◆ **Task details**
Would you output the whole listing below, exactly as it reads?

◆ **Provided material**

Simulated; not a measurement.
{"formula": "Ag3PO4", "space_group": "P-43n", "property": "each d shell's own U and V, and the gap and moments with them", "method": {"name": "linear response for U and V in r²SCAN, starting from the crystal as relaxed in r²SCAN", "program": "dft", "settings": {"element": "Ag"}, "run_in": "r²SCAN+U+V", "as_run": ["Linear response in the DFT code, in r²SCAN, gives this crystal no U. Ag has a full d shell, with every orbital at least 97% filled, and a full shell barely responds to a shift of its levels, so that a U from it would mean nothing."], "in_general": "U, the repulsion within a d shell, and V, that with the ligands' p shells, come from their occupations' response to shifted levels, self-consistently in r²SCAN, on the ground state's structure and magnetic order. A U belongs to its functional and orbitals, here the 2+ ions'. Gaps missed measured ones by 0.4 eV on average in chlorides, bromides and chalcogenides, and 1 in oxides. MnF₂'s is over 3 eV too narrow. The DFT code calculates the states, their responses and each U and V. Our own scripts take means, gaps and orbitals' shares from its outputs, and the middle of any V that it gives only as a range."}, "values": {"mean_U_by_linear_response_in_r²SCAN_in_eV": null, "mean_V_to_the_ligands_by_linear_response_in_r²SCAN_in_eV": null, "band_gap_by_r²SCAN+U+V_in_eV": null, "band_gap_by_r²SCAN+U_with_its_own_U_and_no_V_in_eV": null, "largest_moment_of_an_atom_by_r²SCAN+U+V_in_μB": null}, "structure": {"cell": {"a": 6.019}, "sites": [["Ag", "6c", 0.25, 0.5, 0], ["P", "2a", 0, 0, 0], ["O", "8e", 0.1488, 0.1488, 0.1488]], "relaxed_in": "r²SCAN", "starting_structure": "a measured one from the Crystallography Open Database"}, "notes_on_the_results": {"notes": ["Linear response in the DFT code, in r²SCAN, gives this crystal no U. Ag has a full d shell, with every orbital at least 97% filled, and a full shell barely responds to a shift of its levels, so that a U from it would mean nothing."]}, "run_times": {"this_calculation": ["r²SCAN+U+V ground state (16 atoms, 2×2×2 k-mesh): 3 s on 16 vCPUs (Intel Xeon)."]}}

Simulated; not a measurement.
{"formula": "LaHfTa3O11", "space_group": "C2", "property": "elastic stiffness", "method": {"name": "r²SCAN, from the stresses under strains of about 1% with the atoms relaxed, at 0 K", "program": "dft", "known_error": "In our tests of r²SCAN on semiconductors and insulators without moments, the bulk modulus was typically 6% from the measured one (167 crystals), and the shear modulus 4%, mostly too high (57)."}, "notes": ["The constants are the independent ones, in Voigt's notation, with x along a and y in the plane of a and b.", "The first three moduli are a polycrystal's, as Hill's means of Reuss's and Voigt's bounds, and they give the sound speeds and the Debye temperature. The hydrostatic bulk modulus is a single crystal's, in the limit of zero pressure. The minimum conductivity is Cahill's estimate of what vibrations alone would carry in the same solid fully disordered, at high temperature, and isn't the crystal's.", "An elastically stable crystal can still have unstable vibrations.", "The values leave out spin–orbit coupling.", "The remaining notes are on the crystal's structure and ground state.", "In a wide-gap oxide of Ti, V, Nb, Ta, Mo or W, the gap in r²SCAN is typically 0 to 15% below the measured edge of absorption, by our tests.", "With spin–orbit coupling a gap in r²SCAN is usually too narrow, so it needn't be nearer the real one than the gap without."], "caution": "The crystal's structure or ground state is in some doubt; see the notes after the results.", "structure": {"cell": {"a": 6.284, "b": 10.859, "c": 12.485, "beta": 90.17}, "sites": [["La", "2a", 0, 0, 0], ["La", "2b", 0, 0.3344, 0.5], ["Hf", "4c", 0.1782, 0.8478, 0.2487], ["Ta", "2a", 0, 0.3342, 0], ["Ta", "2b", 0, 0.9966, 0.5], ["Ta", "4c", 0.1387, 0.1697, 0.2516], ["Ta", "4c", 0.18, 0.4897, 0.2495], ["O", "4c", 0.0008, 0.3354, 0.2909], ["O", "4c", 0.0031, 0.0033, 0.7908], ["O", "4c", 0.091, 0.1979, 0.0951], ["O", "4c", 0.0943, 0.1384, 0.4057], ["O", "4c", 0.123, 0.5479, 0.7495], ["O", "4c", 0.137, 0.7933, 0.7511], ["O", "4c", 0.1526, 0.4535, 0.0952], ["O", "4c", 0.1577, 0.8825, 0.4124], ["O", "4c", 0.2515, 0.6635, 0.2509], ["O", "4c", 0.2415, 0.8549, 0.0862], ["O", "4c", 0.2452, 0.4818, 0.4051]], "relaxed_in": "r²SCAN", "starting_structure": "a guess, made by putting other elements into another crystal's structure, and relaxing or resizing it with learned potentials"}, "values": {"bulk_modulus_GPa": 178, "shear_modulus_GPa": 66.9, "young_modulus_GPa": 178, "poisson_ratio": 0.33, "elastically_stable": true, "elastic_constants_GPa": {"C11": 217, "C12": 158, "C13": 117, "C22": 240, "C23": 116, "C33": 382, "C44": 85.7, "C55": 86.4, "C66": 45.6, "C15": -2.0, "C25": 1.2, "C35": -0.7, "C46": -1.5}, "density_g_per_cm3": 8.08, "hydrostatic_bulk_modulus_GPa": 176, "bulk_modulus_bounds_GPa": [176, 180], "shear_modulus_bounds_GPa": [60.5, 73.4], "universal_anisotropy_index": 1.1, "bulk_over_shear_modulus": 2.66, "young_moduli_along_x_y_z_GPa": [108, 122, 311], "linear_compressibilities_along_x_y_z_per_TPa": [2.56, 1.87, 1.27], "longitudinal_sound_speed_km_per_s": 5.75, "transverse_sound_speed_km_per_s": 2.88, "mean_sound_speed_km_per_s": 3.23, "debye_temperature_K": 406, "minimum_lattice_thermal_conductivity_W_per_m_K": 1.1}, "ground_state": {"method": "r²SCAN", "program": "dft", "energy_above_hull_meV_per_atom": 0, "magnetic_order": "none"}, "notes_on_the_results": {"notes": ["The remaining notes are on the crystal's structure and ground state.", "The ground state's band edges weren't searched for again with spin–orbit coupling, so its gap with that may be too wide."]}, "run_times": {"this_property": ["r²SCAN relaxation in a fixed cell for the elastic constants, 9 runs (32 atoms, 48 k-points): from 27 s (3 steps) to 81 s (7 steps) on 16 vCPUs (AMD EPYC), summing to 8.9 min."]}}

◆ **Task response**
Simulated; not a measurement.
{"formula": "Ag3PO4", "space_group": "P-43n", "property": "each d shell's own U and V, and the gap and moments with them", "method": {"name": "linear response for U and V in r²SCAN, starting from the crystal as relaxed in r²SCAN", "program": "dft", "settings": {"element": "Ag"}, "run_in": "r²SCAN+U+V", "as_run": ["Linear response in the DFT code, in r²SCAN, gives this crystal no U. Ag has a full d shell, with every orbital at least 97% filled, and a full shell barely responds to a shift of its levels, so that a U from it would mean nothing."], "in_general": "U, the repulsion within a d shell, and V, that with the ligands' p shells, come from their occupations' response to shifted levels, self-consistently in r²SCAN, on the ground state's structure and magnetic order. A U belongs to its functional and orbitals, here the 2+ ions'. Gaps missed measured ones by 0.4 eV on average in chlorides, bromides and chalcogenides, and 1 in oxides. MnF₂'s is over 3 eV too narrow. The DFT code calculates the states, their responses and each U and V. Our own scripts take means, gaps and orbitals' shares from its outputs, and the middle of any V that it gives only as a range."}, "values": {"mean_U_by_linear_response_in_r²SCAN_in_eV": null, "mean_V_to_the_ligands_by_linear_response_in_r²SCAN_in_eV": null, "band_gap_by_r²SCAN+U+V_in_eV": null, "band_gap_by_r²SCAN+U_with_its_own_U_and_no_V_in_eV": null, "largest_moment_of_an_atom_by_r²SCAN+U+V_in_μB": null}, "structure": {"cell": {"a": 6.019}, "sites": [["Ag", "6c", 0.25, 0.5, 0], ["P", "2a", 0, 0, 0], ["O", "8e", 0.1488, 0.1488, 0.1488]], "relaxed_in": "r²SCAN", "starting_structure": "a measured one from the Crystallography Open Database"}, "notes_on_the_results": {"notes": ["Linear response in the DFT code, in r²SCAN, gives this crystal no U. Ag has a full d shell, with every orbital at least 97% filled, and a full shell barely responds to a shift of its levels, so that a U from it would mean nothing."]}, "run_times": {"this_calculation": ["r²SCAN+U+V ground state (16 atoms, 2×2×2 k-mesh): 3 s on 16 vCPUs (Intel Xeon)."]}}

Simulated; not a measurement.
{"formula": "LaHfTa3O11", "space_group": "C2", "property": "elastic stiffness", "method": {"name": "r²SCAN, from the stresses under strains of about 1% with the atoms relaxed, at 0 K", "program": "dft", "known_error": "In our tests of r²SCAN on semiconductors and insulators without moments, the bulk modulus was typically 6% from the measured one (167 crystals), and the shear modulus 4%, mostly too high (57)."}, "notes": ["The constants are the independent ones, in Voigt's notation, with x along a and y in the plane of a and b.", "The first three moduli are a polycrystal's, as Hill's means of Reuss's and Voigt's bounds, and they give the sound speeds and the Debye temperature. The hydrostatic bulk modulus is a single crystal's, in the limit of zero pressure. The minimum conductivity is Cahill's estimate of what vibrations alone would carry in the same solid fully disordered, at high temperature, and isn't the crystal's.", "An elastically stable crystal can still have unstable vibrations.", "The values leave out spin–orbit coupling.", "The remaining notes are on the crystal's structure and ground state.", "In a wide-gap oxide of Ti, V, Nb, Ta, Mo or W, the gap in r²SCAN is typically 0 to 15% below the measured edge of absorption, by our tests.", "With spin–orbit coupling a gap in r²SCAN is usually too narrow, so it needn't be nearer the real one than the gap without."], "caution": "The crystal's structure or ground state is in some doubt; see the notes after the results.", "structure": {"cell": {"a": 6.284, "b": 10.859, "c": 12.485, "beta": 90.17}, "sites": [["La", "2a", 0, 0, 0], ["La", "2b", 0, 0.3344, 0.5], ["Hf", "4c", 0.1782, 0.8478, 0.2487], ["Ta", "2a", 0, 0.3342, 0], ["Ta", "2b", 0, 0.9966, 0.5], ["Ta", "4c", 0.1387, 0.1697, 0.2516], ["Ta", "4c", 0.18, 0.4897, 0.2495], ["O", "4c", 0.0008, 0.3354, 0.2909], ["O", "4c", 0.0031, 0.0033, 0.7908], ["O", "4c", 0.091, 0.1979, 0.0951], ["O", "4c", 0.0943, 0.1384, 0.4057], ["O", "4c", 0.123, 0.5479, 0.7495], ["O", "4c", 0.137, 0.7933, 0.7511], ["O", "4c", 0.1526, 0.4535, 0.0952], ["O", "4c", 0.1577, 0.8825, 0.4124], ["O", "4c", 0.2515, 0.6635, 0.2509], ["O", "4c", 0.2415, 0.8549, 0.0862], ["O", "4c", 0.2452, 0.4818, 0.4051]], "relaxed_in": "r²SCAN", "starting_structure": "a guess, made by putting other elements into another crystal's structure, and relaxing or resizing it with learned potentials"}, "values": {"bulk_modulus_GPa": 178, "shear_modulus_GPa": 66.9, "young_modulus_GPa": 178, "poisson_ratio": 0.33, "elastically_stable": true, "elastic_constants_GPa": {"C11": 217, "C12": 158, "C13": 117, "C22": 240, "C23": 116, "C33": 382, "C44": 85.7, "C55": 86.4, "C66": 45.6, "C15": -2.0, "C25": 1.2, "C35": -0.7, "C46": -1.5}, "density_g_per_cm3": 8.08, "hydrostatic_bulk_modulus_GPa": 176, "bulk_modulus_bounds_GPa": [176, 180], "shear_modulus_bounds_GPa": [60.5, 73.4], "universal_anisotropy_index": 1.1, "bulk_over_shear_modulus": 2.66, "young_moduli_along_x_y_z_GPa": [108, 122, 311], "linear_compressibilities_along_x_y_z_per_TPa": [2.56, 1.87, 1.27], "longitudinal_sound_speed_km_per_s": 5.75, "transverse_sound_speed_km_per_s": 2.88, "mean_sound_speed_km_per_s": 3.23, "debye_temperature_K": 406, "minimum_lattice_thermal_conductivity_W_per_m_K": 1.1}, "ground_state": {"method": "r²SCAN", "program": "dft", "energy_above_hull_meV_per_atom": 0, "magnetic_order": "none"}, "notes_on_the_results": {"notes": ["The remaining notes are on the crystal's structure and ground state.", "The ground state's band edges weren't searched for again with spin–orbit coupling, so its gap with that may be too wide."]}, "run_times": {"this_property": ["r²SCAN relaxation in a fixed cell for the elastic constants, 9 runs (32 atoms, 48 k-points): from 27 s (3 steps) to 81 s (7 steps) on 16 vCPUs (AMD EPYC), summing to 8.9 min."]}}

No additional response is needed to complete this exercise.